Graphic from the department of Transportation and Public Facilities

Concrete barrier work that started on the intersection of Johansen and Geist road on Saturday will resume Monday and continue all week, moving toward Danby.

The Alaska Department of Transportation and Public Facilities has been working to improve road safety and replace concrete barriers on certain corridors around the Fairbanks area with new ones meeting current design standards. Last year and earlier this season, workers completed work on Mitchell Expressway, Steese Highway and the Richardson Highway at North Pole. Now, they will focus on the barriers all along the Johansen Expressway.

The old barriers have been around for several decades and “needed to be replaced because they were at the end of their life,” explained Caitlin Frye, Northern Region Information Officer at DOT. Additionally, the new barriers will have yellow reflective delineator strips along the face of the barrier to improve visibility, especially during dark winter months.

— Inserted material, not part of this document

## a Si dangling bond (backed by three O) with added H near the interface of SiO2 on Si(111), 4.8 Å into the amorphous SiO2 from interface 2
r2SCAN meta-GGA results
remark: one site in one model; shallow levels aren't counted; a lower structure may be missing
q for all EF within the Si band gap: 0.00 e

The department tested different types of reflective strips to see how well they worked, but struggled to keep them in place.

“People really liked them and thought they really improved visibility, but the problem was that our snowplows kept ripping them off until we tried a few different ways to attach them to the existing barriers,” Frye said.

The DOT maintenance team and engineers worked together to find the solution to “keep those reflective strips that people like and also reduce the maintenance burden of replacing them all the time.” The new strips are “recessed into the barrier like in a little pocket.”

The workers started upgrading the patch of Geist and Johansen intersection on Saturday, keeping the road open, but closing some of the lanes. They plan to complete the patch of Johansen Expressway to Danby Road by the end of the week. Starting Monday, the work hours will be from 4 a.m. to 4 p.m.

“People are going to hit those lane restrictions, like the one lane closure in both directions in the morning, but we hope to be out of there by the time the evening rush happens,” Frye said. “So it should be better on your way home, but when you’re going to work or school in the morning, we will be working.”

Drivers should be alert to reduced speeds Monday through Saturday. Frye reminded that workers are standing on the road on the other side of the cones, and it’s important for the drivers to slow down.

“It’s not a comfortable situation for a worker to be on a high speed road like that just on the other side,” she said. “So we just really want people to watch out for the workers. Don’t look at your phone, stay alert and please slow down when you’re going through.”